Festival | Previous Editions
Pomme de parterre
Inspired by gradeschool science experiments, Pomme de parterre involves harnessing the energy produced by the lowly potato to create a visual and aural environment within an underground chamber located in a potato patch.
Visitors to the Festival site first encounter a parterre (a formal garden) planted with thirteen different species of heirloom potatoes, a layout that displays the variety of potatoes with their remarkably diverse flowers and plant structures. In the centre of the parterre, a publicly accessible underground storage chamber/root cellar houses a potato battery made of 1,000 potatoes, the equivalent of the number of these vegetables an average Canadian family consumes annually. The potatoes are connected in series, then in parallel in order to increase voltage and amperage; the electricity produced is converted directly to a sound wave, then broadcast inside the chamber. The resulting drone and ambient light is the translated sound of the potatoes.

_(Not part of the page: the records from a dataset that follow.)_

Relaxed structures: MgRhNiIn

Films of MgRhNiIn with (110) faces were cut to different thicknesses. Each has the bulk's composition, and bare surfaces. The in-plane lattice was held at the bulk's, and all atoms relaxed.

MgRhNiIn (F-43m), relaxed in r2SCAN+rVV10:
{"group": "F-43m", "cell": {"a": 6.196}, "sites": [["In", "4b", 0, 0, 0.5], ["Mg", "4a", 0, 0, 0], ["Ni", "4c", 0.25, 0.25, 0.25], ["Rh", "4d", 0.25, 0.25, 0.75]]}

The (110) surface of MgRhNiIn (F-43m), 4.4 Å film, relaxed in r2SCAN:
8
Lattice="6.2187 0 0 0 4.3973 0 0 0 15.1906" pbc="T T F"
Mg 3.074 2.199 6.197
In 0.003 2.199 6.265
Rh 1.439 0 6.843
Ni 4.813 0 6.836
Rh 4.548 2.199 8.347
Ni 1.703 2.199 8.355
In 3.112 0 8.926
Mg 6.183 0 8.994

The (110) surface of MgRhNiIn (F-43m), 4.4 Å film, relaxed in PBEsol:
8
Lattice="6.196 0 0 0 4.3812 0 0 0 15.1906" pbc="T T F"
Mg 3.065 2.191 6.178
In 0.001 2.191 6.271
Ni 4.802 0 6.849
Rh 1.426 0 6.851
Ni 1.704 2.191 8.341
Rh 4.524 2.191 8.34
In 3.099 0 8.92
Mg 6.163 0 9.012

The (110) surface of MgRhNiIn (F-43m), 4.4 Å film, relaxed in r2SCAN+rVV10:
8
Lattice="6.1961 0 0 0 4.3813 0 0 0 15.1906" pbc="T T F"
Mg 3.064 2.191 6.185
In 0.002 2.191 6.258
Rh 1.436 0 6.848
Ni 4.793 0 6.842
Ni 1.694 2.191 8.349
Rh 4.534 2.191 8.343
In 3.1 0 8.933
Mg 6.162 0 9.006

The (110) surface of MgRhNiIn (F-43m), 6.6 Å film, relaxed in r2SCAN:
12
Lattice="6.2187 0 0 0 4.3973 0 0 0 17.3812" pbc="T T F"
Mg 3.092 2.199 6.424
In 6.186 2.199 6.351
Rh 1.475 0 6.623
Ni 4.77 0 6.703
Mg 0.036 0 8.691
In 3.106 0 8.691
Ni 1.559 2.199 8.691
Rh 4.674 2.199 8.691
Ni 4.77 0 10.678
Rh 1.475 0 10.758
Mg 3.092 2.199 10.957
In 6.186 2.199 11.031

The (110) surface of MgRhNiIn (F-43m), 6.6 Å film, relaxed in PBEsol:
12
Lattice="6.196 0 0 0 4.3812 0 0 0 17.3812" pbc="T T F"
Mg 3.083 2.191 6.408
In 6.165 2.191 6.366
Rh 1.469 0 6.626
Ni 4.752 0 6.713
Mg 0.036 0 8.691
In 3.091 0 8.691
Ni 1.563 2.191 8.691
Rh 4.647 2.191 8.691
Ni 4.752 0 10.669
Rh 1.469 0 10.755
Mg 3.083 2.191 10.973
In 6.165 2.191 11.015

The (110) surface of MgRhNiIn (F-43m), 6.6 Å film, relaxed in r2SCAN+rVV10:
12
Lattice="6.1961 0 0 0 4.3813 0 0 0 17.3812" pbc="T T F"
Mg 3.083 2.191 6.414
In 6.163 2.191 6.356
Rh 1.473 0 6.627
Ni 4.748 0 6.707
Mg 0.034 0 8.691
In 3.095 0 8.691
Ni 1.553 2.191 8.691
Rh 4.657 2.191 8.691
Ni 4.748 0 10.675
Rh 1.473 0 10.754
Mg 3.083 2.191 10.968
In 6.163 2.191 11.025

The (110) surface of MgRhNiIn (F-43m), 8.8 Å film, relaxed in r2SCAN:
16
Lattice="6.2187 0 0 0 4.3973 0 0 0 19.5718" pbc="T T F"
Mg 3.081 2.199 6.333
In 6.196 2.199 6.276
Rh 1.465 0 6.677
Ni 4.783 0 6.743
Ni 1.543 2.199 8.603
Rh 4.679 2.199 8.575
In 3.104 0 8.745
Mg 0.023 0 8.808
Mg 3.132 2.199 10.763
In 6.214 2.199 10.827
Rh 1.569 0 10.997
Ni 4.653 0 10.969
Ni 1.673 2.199 12.829
Rh 4.574 2.199 12.895
Mg 6.191 0 13.239
In 3.087 0 13.296

The (110) surface of MgRhNiIn (F-43m), 8.8 Å film, relaxed in PBEsol:
16
Lattice="6.196 0 0 0 4.3812 0 0 0 19.5718" pbc="T T F"
Mg 3.071 2.191 6.317
In 6.176 2.191 6.283
Rh 1.455 0 6.696
Ni 4.769 0 6.763
Ni 1.541 2.191 8.588
Rh 4.657 2.191 8.56
Mg 0.022 0 8.826
In 3.091 0 8.759
Mg 3.12 2.191 10.746
In 6.189 2.191 10.812
Rh 1.559 0 11.012
Ni 4.639 0 10.984
Ni 1.671 2.191 12.809
Rh 4.553 2.191 12.876
In 3.078 0 13.289
Mg 6.169 0 13.255

The (110) surface of MgRhNiIn (F-43m), 8.8 Å film, relaxed in r2SCAN+rVV10:
16
Lattice="6.1961 0 0 0 4.3813 0 0 0 19.5718" pbc="T T F"
Mg 3.072 2.191 6.323
In 6.173 2.191 6.281
Rh 1.463 0 6.687
Ni 4.76 0 6.751
Ni 1.54 2.191 8.603
Rh 4.661 2.191 8.575
Mg 0.023 0 8.812
In 3.093 0 8.753
Mg 3.121 2.191 10.76
In 6.191 2.191 10.819
Rh 1.563 0 10.997
Ni 4.638 0 10.969
Ni 1.662 2.191 12.821
Rh 4.561 2.191 12.885
Mg 6.17 0 13.249
In 3.075 0 13.29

This project has wideranging artistic, environmental, and technological implications, but it is also playful, visually intriguing, and instructive. Exploring ideas of alternative energy, sustainability, and environmental concerns, it renews the traditional garden parterre aesthetic in order to make visitors aware of the visual diversity of a very familiar plant, of its potential to produce energy, and, by extension, the potential of a whole host of organic materials.